**PROBLEM TO WORK ON**
According to the email on Condorcet, what should be done if the winners under the different counting rules do not agree?

**PAGE EXTRACT**
# # # #
[EM] [CES #4431] Looking at Condorcet

Jameson Quinn jameson.quinn at gmail.com
Thu Feb 2 04:45:30 PST 2012


For combined systems, I definitely prefer Abd's suggestion: vote a Range
ballot, count it by various rules, and if the winner by the different rules
does not agree, hold a runoff. In most cases, it would agree; and in the
rest, a runoff would be a worthwhile second look at the best candidates,
not a timewasting requirement to repeat a determination already given.

Jameson

2012/2/2 Raph Frank <raphfrk at gmail.com>

> On Thu, Feb 2, 2012 at 3:22 AM, Dave Ketchum <davek at clarityconnect.com>
> wrote:
> > Voter can vote as in:
> > .     FPTP, ranking the single candidate liked best, and treating all
> others
> > as equally liked less or disliked.
> > .     Approval, ranking those equally liked best, and treating all
> others as
> > equally liked less or disliked.
# # # #
**DATA**
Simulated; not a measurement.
{"formula": "Cs2Gd2Bi2S", "space_group": "I4/mmm", "property": "magnetic ground state among collinear orders", "method": {"name": "r²SCAN+rVV10", "program": "dft", "known_error": "On compounds whose moments are Gd's in our tests, it told rightly whether a magnet has a net moment or is an antiferromagnet in 74 of 88, and gave a net moment to 14 of the 68 antiferromagnets. Its competing phases and elements may have used any of our builds. Put on one zero, their energies agreed within 0.13 meV per atom in nine of ten, but about one magnetic run in fifty ended in another state."}, "notes": ["The moments are spins alone, and a site's is that within a sphere whose radius is about 0.4 of its atom's shortest bond.", "The values with spin–orbit coupling rest on a further run, with no atom moved and the spins started along c. All the others leave it out.", "The polarisation is averaged over about 0.1 eV."], "caution": "Some of these results are doubtful; see the notes after them.", "structure": {"cell": {"a": 5.333, "c": 19.408}, "sites": [["Cs", "4e", 0, 0, 0.1834], ["Gd", "4c", 0, 0.5, 0], ["Bi", "4e", 0, 0, 0.3945], ["S", "2a", 0, 0, 0]], "relaxed_in": "r²SCAN+rVV10", "starting_structure": "a guess, made by putting other elements into another crystal's structure, and relaxing or resizing it with learned potentials"}, "values": {"magnetic_order": "ferromagnetic", "kind_of_order_is_decided_in_this_method": false, "net_moment_μB_per_formula_unit": 13.98, "magnetisation_T": 0.59, "site_moments_μB": {"Gd": 7.0, "Bi": -0.11, "S": -0.05}, "spin_polarisation_at_fermi_level_percent": 85, "with_spin_orbit": {"sizes_of_spin_moments_μB": {"Gd": 6.98}, "net_spin_moment_μB_per_formula_unit": 13.98}, "without_it_on_the_same_k_points": {"sizes_of_spin_moments_μB": {"Gd": 7.0}, "net_spin_moment_μB_per_formula_unit": 13.96}, "list_of_orders": [{"order": "parallel spins", "energy_meV_per_magnetic_atom": 0}, {"order": "spins opposed in none of the Gd–Gd pairs at 3.77 Å, none of the bridged Gd–Gd pairs at 5.33 Å and all of the Gd–Gd pairs at 9.70 Å", "energy_meV_per_magnetic_atom": 1.5}, {"order": "spins opposed in half of the Gd–Gd pairs at 3.77 Å, all of the bridged Gd–Gd pairs at 5.33 Å and half of the Gd–Gd pairs at 9.70 Å", "energy_meV_per_magnetic_atom": 10.5}]}, "ground_state": {"method": "r²SCAN+rVV10", "program": "dft", "energy_above_hull_meV_per_atom": 4}, "notes_on_the_results": {"notes": ["By their coarse meshes of k-points, the list's energies can be several meV off.", "The magnetic order is undecided, since the lowest states are too close to rank with confidence. One of them has opposed spins and no net moment, and the values are for another. The pairs that S bridges at over 140° are Gd–S–Gd at 5.33 Å (180°).", "This is the lowest state found from nine collinear starts. The list's distances and energies, per Gd, are from rougher runs with fewer k-points, on the structure relaxed from parallel spins. With the full k-points, and relaxed only where that promised a gain, the best other state lies 1.7 meV per Gd higher. The list leaves out further states, from +10.8 up.", "The minority spin has a gap of 0.17 eV, with the Fermi level within 0.05 eV of its upper edge.", "r²SCAN+rVV10 can choose the wrong magnetic order in a metal."]}}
# # # #
**WRITTEN SOLUTION**
Hold a runoff.